REALISTS IN THE HEARTLAND
College for all once seemed like a good idea. If higher education was the surest ticket to a successful career, why not universalize it? But that is not the world in which we live anymore — not only because higher education has delivered diminishing returns on escalating costs, but also because the assumption that college is the only good path eventually hurt precisely those who most need help. Credentialism has led to degree inflation, an underutilized workforce, and dead-end paths for countless workers.
The good news is that the future is already underway in states and local communities. It is time for us to leave this flawed, outmoded model behind and embrace a new opportunity framework that creates career pathways and credentials more closely linked with employers and labor-market demand. We must do this for the good of the students who benefit from these programs and for the good of society, which can make better use of talents that might otherwise be overlooked.
Concepts such as cognitive skills, habits of association, and opportunity pluralism give us a way to frame a bipartisan conversation about the role of schools and other community institutions in student success. As demonstrated by the polling cited above about Americans' ranked priorities for K-12 education, parents, young people, and policymakers strongly support creating new education options that develop career pathways. These programs can help forge what the public-policy scholar Ryan Streeter calls an "ideological heartland" of "domestic realists." This is an ideological heartland because it is a state of mind rather than a physical location, and it's the land of domestic realists because it is inhabited by those who avoid political extremes. They may lean left or right, or belong to that forgotten group called moderates, but they care more for practical action than culture-war posturing.
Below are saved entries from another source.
Computed values

| Compound | Symmetry | Theory | Remark | Volume [Å³ per atom] | expt. |
|---|---|---|---|---|---|
| Sc4Zn3Al | R-3m | PET-OMAD-S (machine-learned potential) | - | 18.2 | - |
| bcc Hf | - | r²SCAN | - | 22.1 | Hf (P63/mmc): volume 22.35 Å³/atom (diffraction) |
| In4Al3N7 | Imm2 | r²SCAN | - | 13.2 | - |
| Cd2Zn3TeSSe3 | Pm | r²SCAN | - | 25.5 | - |
| Y4PdAg2Ga | R-3m | r²SCAN | - | 22.9 | - |
| BaSrIrO4 | Cmcm | SevenNet-l3i5 (machine-learned potential) | - | 15.1 | - |
| Pd3CuZn | Cmcm | MACE-MPA-0 (machine-learned potential) | - | 14.4 | - |
| Na2SrO2 | P-3m1 | r2SCAN+D3(BJ)-ATM | - | 14.8 | - |
| Mg2V2O7 | C2/m | r2SCAN+D3(BJ) | - | 11.9 | Mg2V2O7 (P-1): volume 12.13 Å³/atom (diffraction) |
| Sn3PbF12 | P4/mmm | r²SCAN | - | 21.5 | - |
| Ruddlesden–Popper K2NiF4 | - | PET-OMat-S (machine-learned potential) | not the ground state | 15.6 | volume 14.99 Å³/atom (diffraction) |
| ordered GaP0.5As0.5 | R-3m | LDA | - | 21.5 | - |
| Ba2HfZrS6 | P4mm | GGA-PBEsol | - | 24.5 | - |
| Fe4Co3PtNi2 | Amm2 | MACE-MPA-0 (machine-learned potential) | - | 11.9 | - |
| Hf3N | P6322 | SevenNet-l3i5 (machine-learned potential) | - | 17.4 | - |
| BaIrSbF | P4/nmm | GGA-PBEsol | - | 21.9 | - |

Roughly two-thirds of Americans live in this ideological heartland. In comparison, about a quarter of Americans are staunch progressives or conservatives living at the edges of the political spectrum, immersed in the culture wars. Yet one would not know it from the coverage K-12 education receives these days, which presents the spectacle of a white-hot battleground of warring ideologies. That is not what this new opportunity framework is about. It aims instead to help young people make a living and make a life, giving them the financial and social resources they need to pursue human flourishing. Instead of offering a vision of college that is unmoored from reality, the new opportunity framework rests on both profitable knowledge and priceless relationships, on economic and social exchange. In addition to guiding young people toward social and economic well-being, this agenda advances local citizenship and civic responsibility. The time is right to expand these pathways programs and embrace opportunity pluralism for the good of current and future workers — and the good of American society.